Certain things can be done for you. In fact, if you can imagine this, I received in the mail, even though I am a registered Democrat right now, that may not last long. I’m going to shred that. I got this blue card. I was even going to bring it today.
This blue plastic card that says, “I am a member of the Republican Party.” Blue plastic, like a credit card, gold embossed, eagle, the whole business, a serial number. It was just like a communist party thing. What would a guy do with a thing like this? Show it to a policeman in case he was going to get a ticket? What do you do with this?
It’s an influence peddling kind of a scheme. I recall throughout the 80s receiving fundraising mail from the Republican Party that was basically an invitation to participate in insider trading. It went like this. How would you like to join the California Golden Circle? You pay $2,500 to get in, $1,500 a year in dues.
Now, here’s what you get. Advanced notice of upcoming legislation, invitations to dinners and social events. This is … I can’t quote it exactly, but I’m getting pretty close to the letter. It will be attended by the people from California who do the business, who really make the deals.
So in other words, if you pay, you’re going to be invited to these dinners where you get to sit next to these people who make the big deals. It’s like inviting me to join that club. It’s baffly. Then I get another letter. That one was signed by Claire W. Burgner.
I got another letter inviting me to … for $2,500. I could go in this junket to Washington, DC, where I get to attend a series of luncheons and dinners with DC political luminaries. They give you a list.
You are supposed to check off on the list who you want to be seated next to at these luncheons. Then there’s another box you had to check off that said, “It’s always possible that the president himself will come to one of these, so we need you to give us permission to run a security check on you and just authorize here.” There’s something weird about doing politics, mail order politics that way, and inviting people to get the edge on a business competitor by joining up certain political party, paying money, and to carry this to the most ridiculous extreme at the point where George Bush takes office.

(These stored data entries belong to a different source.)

First-principles data

Crystal & Space group & Case & Functional & Remark & Result & experiment \\
\hline
TlCu4Mg7Al4Se16 & P2 & - & r2SCAN & - & cell volume per atom 24.4 Å3/atom & - \\
antifluorite Li$_{2}$O & - & (111) slab & r2SCAN & - & VBM depth below vacuum 4.11 eV & - \\
monoclinic Al$_{4}$Ge$_{3}$O$_{12}$ & C2/m, monoclinic & - & r2SCAN & - & shear modulus 115 GPa; modulus of elasticity 292 GPa & - \\
tetragonal AlCuLiPt$_{4}$Zn & P4/mmm, tetragonal & (112) slab & PBEsol & - & work function Φ 4.85 eV & - \\
tetragonal As$_{2}$CsCuNi$_{12}$Zn$_{9}$ & P4/mmm, tetragonal & - & PBEsol & - & net spin moment 0.00 μ_B/atom & - \\
orthorhombic Mg$_{3}$S$_{4}$V & Cmmm, orthorhombic & start: r²SCAN & DFT (r2SCAN) & - & E$_{g}$ (r2SCAN starting point of G0W0) 1.85 eV & - \\
FeAsO4 & Cmcm & - & r2SCAN+U & - & formation energy -1.54 eV per atom & FeAsO4 (P21/c): formation enthalpy = -899 kJ/mol, or -1.553 eV/atom (298.15 K, calorimetry) \\
monoclinic Ba$_{5}$O$_{15}$Ti$_{4}$ & C2/m, monoclinic & - & a learned potential, on slabs that it relaxed and DFT didn't & - & area-weighted surface energy of the Wulff shape (MLIP-relaxed slabs, no DFT relaxation) 0.78 J/m^2; surface area share of the dominant form in the equilibrium morphology (slabs relaxed by ML potential, not DFT) 54 %; flatness of the Wulff construction from slabs optimized with a machine-learned interatomic potential and not with DFT 2.09; Wulff shape elongation (MLIP-relaxed slabs, no DFT relaxation) 1.06; Wulff shape sphericity (MLIP-relaxed slabs, no DFT relaxation) 0.80 & - \\
Hf7O13(TeO3) & P1 & - & HSE06 & - & calculated E$_{gap}$ with SO coupling 4.71 eV & - \\
Rb4Gd2MgHfO8 & Cmcm & - & r2SCAN+rVV10 & - & formation energy -2.80 eV per atom & - \\
K2CaOsO6 & Fm-3m & - & r2SCAN & - & net spin moment 0.00 μ_B/atom & - \\
monoclinic fergusonite LuNbO$_{4}$ & - & - & HSE06 & - & cell volume per atom 11.9 Å3/atom & - \\
BeGa23Nb5PO48 & P1 & - & r2SCAN & the magnetic order is undecided & net spin moment 0.01 μ_B/atom & - \\
orthorhombic C$_{5}$Hf$_{3}$Ta$_{2}$ & Immm, orthorhombic & - & r2SCAN & - & net spin moment 0.00 μ_B/atom & - \\
orthorhombic CdO$_{5}$Ti$_{2}$ & Cmcm, orthorhombic & - & r2SCAN & - & shear modulus 52 GPa; modulus of elasticity 142 GPa & - \\
monoclinic F$_{16}$Hf$_{3}$MoO$_{2}$Te$_{3}$ & C2, monoclinic & - & r2SCAN & - & clamped-ion permittivity ε$_{∞}$ computed with the r2SCAN functional 3.16 & - \\
tetragonal ordered BaMg$_{0.5}$Zn$_{1.5}$As$_{2}$ & P4$_{2}$/mcm, tetragonal & - & r2SCAN+rVV10 & - & theoretical density 5.66 g/cm3; formation energy with respect to competing phases 25 meV/atom; cohesion energy 3.25 eV per atom & - \\
hexagonal B$_{6}$Ir$_{3}$Nb$_{4}$ & P$\bar{6}$m2, hexagonal & (0001) slab & r2SCAN & - & surface energy γ 2.05 J/m^2 & - \\
monoclinic ordered In$_{0.5}$Ga$_{1.5}$S$_{3}$ & Pc, monoclinic & - & r2SCAN+rVV10 & - & calculated energy gap 2.03 eV & - \\
Y6In3O2 & I4/mmm & - & r2SCAN+rVV10 & - & bulk modulus B 72 GPa & - \\
cubic Cs$_{3}$F$_{6}$Gd & Ia$\bar{3}$, cubic & (110) slab & r2SCAN+rVV10 & - & surface energy γ 0.31 J/m^2 & - \\
Sr3La8Al16Th5O48 & I-42m & (110) surface & r2SCAN & - & surface energy γ 1.47 J/m^2 & - \\
hexagonal N$_{8}$TaW$_{6}$ & P6$_{3}$/mmc, hexagonal & - & r2SCAN & - & cell volume per atom 10.6 Å3/atom & - \\
rhombohedral Ag$_{8}$HfNb$_{7}$O$_{24}$ & R3, rhombohedral & (01$\bar{1}$2) slab & r2SCAN & - & surface energy γ 0.96 J/m^2 & - \\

Being on a plane in Europe and picking up the International Herald Tribune and seeing a front page article about the distress of career diplomats at being stepped over by all of these political appointees that Bush had put in as the main consuls and whatever all over the world. Basically these were people who couldn’t speak the local language, had no knowledge of diplomacy, that had given $300,000 or more to the campaign. Throughout the last decade, you see examples where influence peddling, a dollar equals so many points towards your career as a diplomat.
What do you do with that? How can you have confidence in government anymore? Then you look at the media and they just look the other way.